** EXERCISE OBJECTIVE **
In the entries below, how many lines include "doubtful"? Reply with the number and nothing more.

** Stored data entries **
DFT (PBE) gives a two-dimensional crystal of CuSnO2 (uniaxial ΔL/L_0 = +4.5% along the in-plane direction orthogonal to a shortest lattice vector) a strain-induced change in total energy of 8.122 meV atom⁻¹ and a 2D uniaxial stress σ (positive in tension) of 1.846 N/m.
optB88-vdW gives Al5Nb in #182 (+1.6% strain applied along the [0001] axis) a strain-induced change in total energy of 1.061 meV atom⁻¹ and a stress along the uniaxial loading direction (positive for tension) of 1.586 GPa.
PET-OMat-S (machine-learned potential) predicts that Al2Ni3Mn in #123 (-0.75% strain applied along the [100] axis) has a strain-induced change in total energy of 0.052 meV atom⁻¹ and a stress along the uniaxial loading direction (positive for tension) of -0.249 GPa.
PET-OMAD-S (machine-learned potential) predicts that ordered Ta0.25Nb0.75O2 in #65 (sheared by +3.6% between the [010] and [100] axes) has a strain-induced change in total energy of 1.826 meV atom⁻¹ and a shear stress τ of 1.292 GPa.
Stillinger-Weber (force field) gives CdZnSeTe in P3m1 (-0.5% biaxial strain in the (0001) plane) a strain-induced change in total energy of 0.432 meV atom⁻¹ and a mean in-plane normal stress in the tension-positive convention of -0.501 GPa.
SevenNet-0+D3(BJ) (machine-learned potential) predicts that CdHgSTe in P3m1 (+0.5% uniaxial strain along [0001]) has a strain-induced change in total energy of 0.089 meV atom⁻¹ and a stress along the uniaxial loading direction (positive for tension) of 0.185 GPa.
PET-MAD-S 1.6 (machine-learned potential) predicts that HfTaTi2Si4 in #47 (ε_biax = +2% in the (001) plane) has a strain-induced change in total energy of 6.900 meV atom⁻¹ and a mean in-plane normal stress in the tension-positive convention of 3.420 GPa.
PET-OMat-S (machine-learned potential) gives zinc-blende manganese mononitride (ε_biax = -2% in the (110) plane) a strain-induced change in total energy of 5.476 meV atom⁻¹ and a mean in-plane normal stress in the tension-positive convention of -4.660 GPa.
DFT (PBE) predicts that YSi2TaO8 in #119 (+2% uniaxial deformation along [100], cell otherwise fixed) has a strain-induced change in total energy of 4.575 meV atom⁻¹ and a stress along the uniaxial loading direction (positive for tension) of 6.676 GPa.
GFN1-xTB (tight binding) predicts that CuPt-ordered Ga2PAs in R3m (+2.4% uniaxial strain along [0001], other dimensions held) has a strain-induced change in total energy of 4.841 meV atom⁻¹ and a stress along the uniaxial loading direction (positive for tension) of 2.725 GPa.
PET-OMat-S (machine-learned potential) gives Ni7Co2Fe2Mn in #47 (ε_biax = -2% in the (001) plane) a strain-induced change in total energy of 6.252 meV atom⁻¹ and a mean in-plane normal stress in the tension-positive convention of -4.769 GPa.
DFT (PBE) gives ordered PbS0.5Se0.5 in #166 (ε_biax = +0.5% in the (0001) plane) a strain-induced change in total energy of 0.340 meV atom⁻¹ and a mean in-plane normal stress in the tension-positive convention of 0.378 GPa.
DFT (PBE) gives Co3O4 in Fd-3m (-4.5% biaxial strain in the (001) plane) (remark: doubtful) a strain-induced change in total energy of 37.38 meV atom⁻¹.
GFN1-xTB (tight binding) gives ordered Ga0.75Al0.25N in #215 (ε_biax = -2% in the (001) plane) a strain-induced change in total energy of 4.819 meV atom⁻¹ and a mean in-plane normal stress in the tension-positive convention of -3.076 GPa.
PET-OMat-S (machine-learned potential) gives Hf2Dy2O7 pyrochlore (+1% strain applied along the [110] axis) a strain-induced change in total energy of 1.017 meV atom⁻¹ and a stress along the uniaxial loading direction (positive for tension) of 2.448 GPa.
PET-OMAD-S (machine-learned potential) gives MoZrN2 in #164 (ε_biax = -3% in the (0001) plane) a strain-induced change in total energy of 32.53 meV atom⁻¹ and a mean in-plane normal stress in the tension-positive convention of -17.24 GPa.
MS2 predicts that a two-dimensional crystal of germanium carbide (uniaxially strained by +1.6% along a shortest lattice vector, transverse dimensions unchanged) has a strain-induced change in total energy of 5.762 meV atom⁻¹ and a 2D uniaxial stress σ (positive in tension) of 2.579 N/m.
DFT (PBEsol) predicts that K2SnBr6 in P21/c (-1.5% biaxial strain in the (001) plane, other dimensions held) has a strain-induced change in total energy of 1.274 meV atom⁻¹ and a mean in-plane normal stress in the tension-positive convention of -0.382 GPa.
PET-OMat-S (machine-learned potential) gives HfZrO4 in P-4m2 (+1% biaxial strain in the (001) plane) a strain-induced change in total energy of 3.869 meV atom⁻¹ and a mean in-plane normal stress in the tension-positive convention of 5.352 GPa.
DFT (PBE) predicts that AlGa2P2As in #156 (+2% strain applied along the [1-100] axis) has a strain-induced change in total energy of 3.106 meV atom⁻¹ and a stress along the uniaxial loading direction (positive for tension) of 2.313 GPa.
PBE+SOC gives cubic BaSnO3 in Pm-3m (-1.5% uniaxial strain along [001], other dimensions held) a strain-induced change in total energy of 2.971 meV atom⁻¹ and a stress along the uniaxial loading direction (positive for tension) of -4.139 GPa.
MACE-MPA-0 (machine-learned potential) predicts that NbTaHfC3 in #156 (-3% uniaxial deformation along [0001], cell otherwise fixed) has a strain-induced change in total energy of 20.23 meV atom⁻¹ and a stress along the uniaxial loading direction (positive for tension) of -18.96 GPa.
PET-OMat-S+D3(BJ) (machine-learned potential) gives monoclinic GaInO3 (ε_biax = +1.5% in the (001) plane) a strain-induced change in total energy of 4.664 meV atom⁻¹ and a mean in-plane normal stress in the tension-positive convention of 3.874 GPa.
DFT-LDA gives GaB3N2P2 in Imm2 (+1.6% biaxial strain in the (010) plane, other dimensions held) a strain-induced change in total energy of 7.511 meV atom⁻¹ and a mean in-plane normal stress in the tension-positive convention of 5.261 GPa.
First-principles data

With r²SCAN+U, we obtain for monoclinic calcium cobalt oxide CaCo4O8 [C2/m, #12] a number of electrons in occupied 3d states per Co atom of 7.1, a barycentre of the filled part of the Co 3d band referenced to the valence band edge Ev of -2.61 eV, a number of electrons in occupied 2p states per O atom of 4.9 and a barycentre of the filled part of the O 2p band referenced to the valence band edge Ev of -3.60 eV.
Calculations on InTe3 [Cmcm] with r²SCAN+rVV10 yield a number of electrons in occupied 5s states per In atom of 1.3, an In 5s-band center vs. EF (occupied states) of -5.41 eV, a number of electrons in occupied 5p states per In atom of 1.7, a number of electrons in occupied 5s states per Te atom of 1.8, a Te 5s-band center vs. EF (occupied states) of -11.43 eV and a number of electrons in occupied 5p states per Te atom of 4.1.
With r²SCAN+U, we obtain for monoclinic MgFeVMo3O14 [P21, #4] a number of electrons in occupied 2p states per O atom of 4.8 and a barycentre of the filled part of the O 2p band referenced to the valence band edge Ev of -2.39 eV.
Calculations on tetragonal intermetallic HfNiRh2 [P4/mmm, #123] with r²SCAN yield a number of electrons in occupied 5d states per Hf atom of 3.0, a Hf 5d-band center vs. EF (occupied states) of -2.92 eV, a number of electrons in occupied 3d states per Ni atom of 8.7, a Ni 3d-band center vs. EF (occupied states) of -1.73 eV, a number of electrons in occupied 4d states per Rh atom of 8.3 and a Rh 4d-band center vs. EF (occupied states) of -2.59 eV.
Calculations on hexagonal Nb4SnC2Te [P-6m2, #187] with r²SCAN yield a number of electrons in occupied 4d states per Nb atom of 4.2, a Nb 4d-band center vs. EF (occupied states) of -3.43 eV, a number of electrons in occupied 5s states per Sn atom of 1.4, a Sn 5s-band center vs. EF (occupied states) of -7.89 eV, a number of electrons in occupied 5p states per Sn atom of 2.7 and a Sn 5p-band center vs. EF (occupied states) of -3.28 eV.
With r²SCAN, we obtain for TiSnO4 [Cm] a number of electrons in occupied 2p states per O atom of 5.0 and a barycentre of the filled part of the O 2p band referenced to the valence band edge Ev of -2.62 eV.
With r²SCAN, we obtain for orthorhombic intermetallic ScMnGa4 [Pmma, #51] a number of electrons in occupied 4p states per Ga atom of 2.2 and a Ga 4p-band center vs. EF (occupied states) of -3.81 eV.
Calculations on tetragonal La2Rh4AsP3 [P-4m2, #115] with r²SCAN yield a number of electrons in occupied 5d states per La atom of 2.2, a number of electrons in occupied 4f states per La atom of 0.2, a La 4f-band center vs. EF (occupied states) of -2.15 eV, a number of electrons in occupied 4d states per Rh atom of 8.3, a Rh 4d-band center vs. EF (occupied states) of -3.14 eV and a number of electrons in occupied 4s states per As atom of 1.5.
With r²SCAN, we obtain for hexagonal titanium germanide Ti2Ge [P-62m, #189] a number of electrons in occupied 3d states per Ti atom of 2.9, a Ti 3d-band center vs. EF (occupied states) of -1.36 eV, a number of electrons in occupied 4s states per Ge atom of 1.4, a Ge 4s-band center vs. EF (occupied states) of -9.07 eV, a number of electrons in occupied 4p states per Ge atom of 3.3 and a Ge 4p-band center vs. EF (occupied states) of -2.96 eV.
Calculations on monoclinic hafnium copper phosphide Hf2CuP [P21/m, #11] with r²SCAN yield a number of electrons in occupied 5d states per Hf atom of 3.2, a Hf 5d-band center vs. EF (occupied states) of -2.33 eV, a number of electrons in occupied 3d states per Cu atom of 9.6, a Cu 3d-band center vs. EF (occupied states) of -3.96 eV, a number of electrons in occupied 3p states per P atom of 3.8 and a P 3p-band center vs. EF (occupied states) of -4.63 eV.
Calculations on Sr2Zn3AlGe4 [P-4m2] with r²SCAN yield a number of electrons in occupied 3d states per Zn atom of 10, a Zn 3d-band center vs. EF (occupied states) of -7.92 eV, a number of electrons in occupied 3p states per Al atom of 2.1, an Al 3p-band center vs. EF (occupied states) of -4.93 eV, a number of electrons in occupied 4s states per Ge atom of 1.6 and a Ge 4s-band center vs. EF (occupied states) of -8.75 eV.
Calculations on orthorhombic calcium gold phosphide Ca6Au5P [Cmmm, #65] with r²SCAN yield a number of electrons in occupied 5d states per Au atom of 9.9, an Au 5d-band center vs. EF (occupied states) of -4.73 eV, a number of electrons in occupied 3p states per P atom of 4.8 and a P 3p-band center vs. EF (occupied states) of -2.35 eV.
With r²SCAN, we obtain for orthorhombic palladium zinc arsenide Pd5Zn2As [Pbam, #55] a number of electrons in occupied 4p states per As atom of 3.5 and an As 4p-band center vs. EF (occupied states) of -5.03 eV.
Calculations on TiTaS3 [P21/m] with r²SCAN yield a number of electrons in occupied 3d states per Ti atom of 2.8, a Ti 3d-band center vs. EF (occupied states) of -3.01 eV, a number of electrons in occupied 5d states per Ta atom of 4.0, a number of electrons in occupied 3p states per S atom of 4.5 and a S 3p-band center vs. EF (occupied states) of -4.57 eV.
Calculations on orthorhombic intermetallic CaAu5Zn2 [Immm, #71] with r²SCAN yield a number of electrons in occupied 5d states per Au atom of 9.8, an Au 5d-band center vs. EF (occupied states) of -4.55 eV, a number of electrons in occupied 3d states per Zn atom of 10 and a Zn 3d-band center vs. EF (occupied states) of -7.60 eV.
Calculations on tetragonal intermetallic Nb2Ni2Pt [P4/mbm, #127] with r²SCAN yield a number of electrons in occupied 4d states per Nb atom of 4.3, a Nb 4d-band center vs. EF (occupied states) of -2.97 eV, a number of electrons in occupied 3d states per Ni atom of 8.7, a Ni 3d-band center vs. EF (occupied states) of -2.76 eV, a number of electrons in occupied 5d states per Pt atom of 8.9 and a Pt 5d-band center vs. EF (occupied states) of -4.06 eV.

---

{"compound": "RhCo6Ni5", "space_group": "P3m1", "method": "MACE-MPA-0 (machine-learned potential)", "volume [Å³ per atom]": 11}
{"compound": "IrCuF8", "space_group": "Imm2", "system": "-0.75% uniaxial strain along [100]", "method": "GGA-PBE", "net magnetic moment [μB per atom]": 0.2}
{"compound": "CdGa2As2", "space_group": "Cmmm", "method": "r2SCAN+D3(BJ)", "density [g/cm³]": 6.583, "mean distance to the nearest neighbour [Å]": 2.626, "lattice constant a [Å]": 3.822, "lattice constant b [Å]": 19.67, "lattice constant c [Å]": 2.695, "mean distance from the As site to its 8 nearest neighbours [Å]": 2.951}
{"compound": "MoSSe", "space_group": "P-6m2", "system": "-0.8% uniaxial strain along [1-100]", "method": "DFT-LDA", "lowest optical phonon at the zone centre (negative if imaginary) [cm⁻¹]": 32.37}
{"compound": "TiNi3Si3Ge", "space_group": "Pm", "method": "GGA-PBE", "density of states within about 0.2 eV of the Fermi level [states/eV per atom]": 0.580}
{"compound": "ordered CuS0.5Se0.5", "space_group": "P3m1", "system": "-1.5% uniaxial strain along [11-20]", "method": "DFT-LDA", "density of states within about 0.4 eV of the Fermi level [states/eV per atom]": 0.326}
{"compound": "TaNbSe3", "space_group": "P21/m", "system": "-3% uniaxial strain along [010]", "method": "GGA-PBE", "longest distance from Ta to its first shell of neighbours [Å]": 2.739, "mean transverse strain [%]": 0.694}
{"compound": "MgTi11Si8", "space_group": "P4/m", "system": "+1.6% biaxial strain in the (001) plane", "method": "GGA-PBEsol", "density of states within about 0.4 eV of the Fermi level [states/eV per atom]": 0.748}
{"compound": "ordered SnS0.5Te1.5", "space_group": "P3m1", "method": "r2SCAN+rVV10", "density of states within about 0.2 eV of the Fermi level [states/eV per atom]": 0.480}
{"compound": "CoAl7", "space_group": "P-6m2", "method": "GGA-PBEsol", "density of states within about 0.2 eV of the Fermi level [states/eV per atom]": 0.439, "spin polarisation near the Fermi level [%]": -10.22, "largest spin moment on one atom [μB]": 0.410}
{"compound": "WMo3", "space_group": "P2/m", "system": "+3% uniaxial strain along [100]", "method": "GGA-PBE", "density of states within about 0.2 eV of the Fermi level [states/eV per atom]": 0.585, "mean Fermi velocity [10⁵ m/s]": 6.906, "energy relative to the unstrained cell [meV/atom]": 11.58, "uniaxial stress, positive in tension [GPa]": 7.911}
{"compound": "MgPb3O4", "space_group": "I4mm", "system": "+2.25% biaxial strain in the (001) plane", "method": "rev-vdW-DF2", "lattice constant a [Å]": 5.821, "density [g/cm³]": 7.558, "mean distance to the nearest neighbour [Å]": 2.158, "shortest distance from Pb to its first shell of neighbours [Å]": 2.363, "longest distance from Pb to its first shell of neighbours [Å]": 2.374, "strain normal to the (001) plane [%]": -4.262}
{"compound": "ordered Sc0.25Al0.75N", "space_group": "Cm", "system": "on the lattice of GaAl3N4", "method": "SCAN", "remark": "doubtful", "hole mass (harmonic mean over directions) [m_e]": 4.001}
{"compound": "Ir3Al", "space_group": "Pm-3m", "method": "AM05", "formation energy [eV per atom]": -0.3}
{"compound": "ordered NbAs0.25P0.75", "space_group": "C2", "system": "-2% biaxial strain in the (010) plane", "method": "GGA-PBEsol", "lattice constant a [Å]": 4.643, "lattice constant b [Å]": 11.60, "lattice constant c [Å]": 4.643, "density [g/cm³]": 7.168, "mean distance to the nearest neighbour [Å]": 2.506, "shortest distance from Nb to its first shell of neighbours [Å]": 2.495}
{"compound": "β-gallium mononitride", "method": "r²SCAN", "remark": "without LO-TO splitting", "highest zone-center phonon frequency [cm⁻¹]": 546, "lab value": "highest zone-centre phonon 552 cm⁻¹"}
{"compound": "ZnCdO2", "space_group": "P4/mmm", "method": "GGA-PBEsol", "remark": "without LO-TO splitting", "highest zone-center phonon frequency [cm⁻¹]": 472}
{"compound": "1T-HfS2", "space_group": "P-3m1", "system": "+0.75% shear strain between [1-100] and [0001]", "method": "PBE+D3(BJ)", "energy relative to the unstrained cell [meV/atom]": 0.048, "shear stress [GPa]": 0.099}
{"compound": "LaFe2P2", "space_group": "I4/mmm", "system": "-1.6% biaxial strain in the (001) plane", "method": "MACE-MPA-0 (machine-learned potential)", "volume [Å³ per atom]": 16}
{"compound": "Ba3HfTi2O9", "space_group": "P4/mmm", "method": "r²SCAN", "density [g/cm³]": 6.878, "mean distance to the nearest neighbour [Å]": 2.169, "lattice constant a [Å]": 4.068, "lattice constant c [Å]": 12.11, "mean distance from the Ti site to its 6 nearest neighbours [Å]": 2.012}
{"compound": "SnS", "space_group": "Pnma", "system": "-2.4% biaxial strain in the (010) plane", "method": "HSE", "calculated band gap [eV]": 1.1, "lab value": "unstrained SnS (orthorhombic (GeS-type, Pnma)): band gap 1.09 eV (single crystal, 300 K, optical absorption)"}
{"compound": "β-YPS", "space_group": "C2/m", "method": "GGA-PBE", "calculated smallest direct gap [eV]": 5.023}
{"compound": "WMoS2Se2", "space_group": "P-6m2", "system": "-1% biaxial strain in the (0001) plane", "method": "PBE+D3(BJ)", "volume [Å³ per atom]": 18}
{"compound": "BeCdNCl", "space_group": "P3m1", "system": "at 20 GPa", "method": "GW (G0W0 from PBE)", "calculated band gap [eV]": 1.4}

--

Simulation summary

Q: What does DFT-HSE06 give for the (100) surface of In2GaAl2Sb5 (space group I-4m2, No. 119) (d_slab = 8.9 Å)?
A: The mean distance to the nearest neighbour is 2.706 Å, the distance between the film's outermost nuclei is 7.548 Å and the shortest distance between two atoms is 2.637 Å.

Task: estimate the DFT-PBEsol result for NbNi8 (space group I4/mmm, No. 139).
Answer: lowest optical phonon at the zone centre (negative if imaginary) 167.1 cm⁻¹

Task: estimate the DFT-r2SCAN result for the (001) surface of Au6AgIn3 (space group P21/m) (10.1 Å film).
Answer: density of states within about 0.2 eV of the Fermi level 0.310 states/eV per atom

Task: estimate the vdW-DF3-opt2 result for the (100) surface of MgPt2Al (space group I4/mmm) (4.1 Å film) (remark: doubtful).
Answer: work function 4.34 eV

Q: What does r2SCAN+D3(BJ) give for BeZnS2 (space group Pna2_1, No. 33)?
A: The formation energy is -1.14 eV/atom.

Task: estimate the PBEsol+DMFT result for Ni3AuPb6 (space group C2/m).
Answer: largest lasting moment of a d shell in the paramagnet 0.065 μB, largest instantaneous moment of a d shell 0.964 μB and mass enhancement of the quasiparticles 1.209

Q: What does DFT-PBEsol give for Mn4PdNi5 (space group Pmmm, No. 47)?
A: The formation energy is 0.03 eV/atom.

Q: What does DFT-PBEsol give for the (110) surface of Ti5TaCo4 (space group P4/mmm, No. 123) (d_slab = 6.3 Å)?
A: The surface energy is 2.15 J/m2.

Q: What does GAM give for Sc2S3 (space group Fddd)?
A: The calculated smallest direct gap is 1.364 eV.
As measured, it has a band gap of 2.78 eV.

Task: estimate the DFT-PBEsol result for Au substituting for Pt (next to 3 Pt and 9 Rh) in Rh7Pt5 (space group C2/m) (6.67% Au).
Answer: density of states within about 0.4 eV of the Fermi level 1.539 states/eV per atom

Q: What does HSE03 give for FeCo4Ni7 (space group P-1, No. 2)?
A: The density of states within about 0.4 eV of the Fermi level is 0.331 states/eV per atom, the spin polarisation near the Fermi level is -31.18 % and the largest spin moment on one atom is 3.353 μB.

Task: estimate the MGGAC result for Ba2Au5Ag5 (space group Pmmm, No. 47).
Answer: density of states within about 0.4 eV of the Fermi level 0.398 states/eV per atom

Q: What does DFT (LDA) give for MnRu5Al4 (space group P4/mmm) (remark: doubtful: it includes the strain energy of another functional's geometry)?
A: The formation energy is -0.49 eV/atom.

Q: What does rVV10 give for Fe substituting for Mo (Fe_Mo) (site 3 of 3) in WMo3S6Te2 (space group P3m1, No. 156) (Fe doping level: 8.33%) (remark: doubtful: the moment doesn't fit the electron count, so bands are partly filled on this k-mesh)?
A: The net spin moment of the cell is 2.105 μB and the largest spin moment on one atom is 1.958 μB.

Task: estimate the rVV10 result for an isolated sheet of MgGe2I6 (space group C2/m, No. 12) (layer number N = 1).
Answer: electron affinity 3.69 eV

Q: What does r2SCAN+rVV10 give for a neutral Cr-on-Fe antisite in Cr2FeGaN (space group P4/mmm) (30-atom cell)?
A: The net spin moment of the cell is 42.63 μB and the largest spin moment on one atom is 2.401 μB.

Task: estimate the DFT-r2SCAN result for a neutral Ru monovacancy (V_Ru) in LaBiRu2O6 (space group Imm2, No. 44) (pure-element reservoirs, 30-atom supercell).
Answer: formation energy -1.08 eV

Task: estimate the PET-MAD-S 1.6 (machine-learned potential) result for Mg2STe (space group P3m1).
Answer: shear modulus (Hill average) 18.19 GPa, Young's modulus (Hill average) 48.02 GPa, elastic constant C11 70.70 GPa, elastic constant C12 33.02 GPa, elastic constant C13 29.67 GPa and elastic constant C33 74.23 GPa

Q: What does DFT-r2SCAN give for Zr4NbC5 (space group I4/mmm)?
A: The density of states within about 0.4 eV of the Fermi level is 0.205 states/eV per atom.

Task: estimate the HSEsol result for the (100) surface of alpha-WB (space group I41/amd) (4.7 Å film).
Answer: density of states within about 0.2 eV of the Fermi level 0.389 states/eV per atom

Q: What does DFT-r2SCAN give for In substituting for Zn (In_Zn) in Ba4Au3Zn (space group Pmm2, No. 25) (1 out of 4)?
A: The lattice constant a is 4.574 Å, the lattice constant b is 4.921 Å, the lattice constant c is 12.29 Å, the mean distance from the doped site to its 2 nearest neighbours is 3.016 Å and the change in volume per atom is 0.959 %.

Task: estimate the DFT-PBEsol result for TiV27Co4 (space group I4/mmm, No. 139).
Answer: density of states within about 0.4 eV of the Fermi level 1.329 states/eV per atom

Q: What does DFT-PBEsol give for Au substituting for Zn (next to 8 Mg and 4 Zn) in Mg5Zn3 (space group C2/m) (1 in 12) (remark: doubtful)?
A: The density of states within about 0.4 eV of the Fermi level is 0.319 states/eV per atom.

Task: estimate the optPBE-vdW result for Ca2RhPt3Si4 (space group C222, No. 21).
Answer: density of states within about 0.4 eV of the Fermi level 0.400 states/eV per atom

** ANSWER SECTION **
6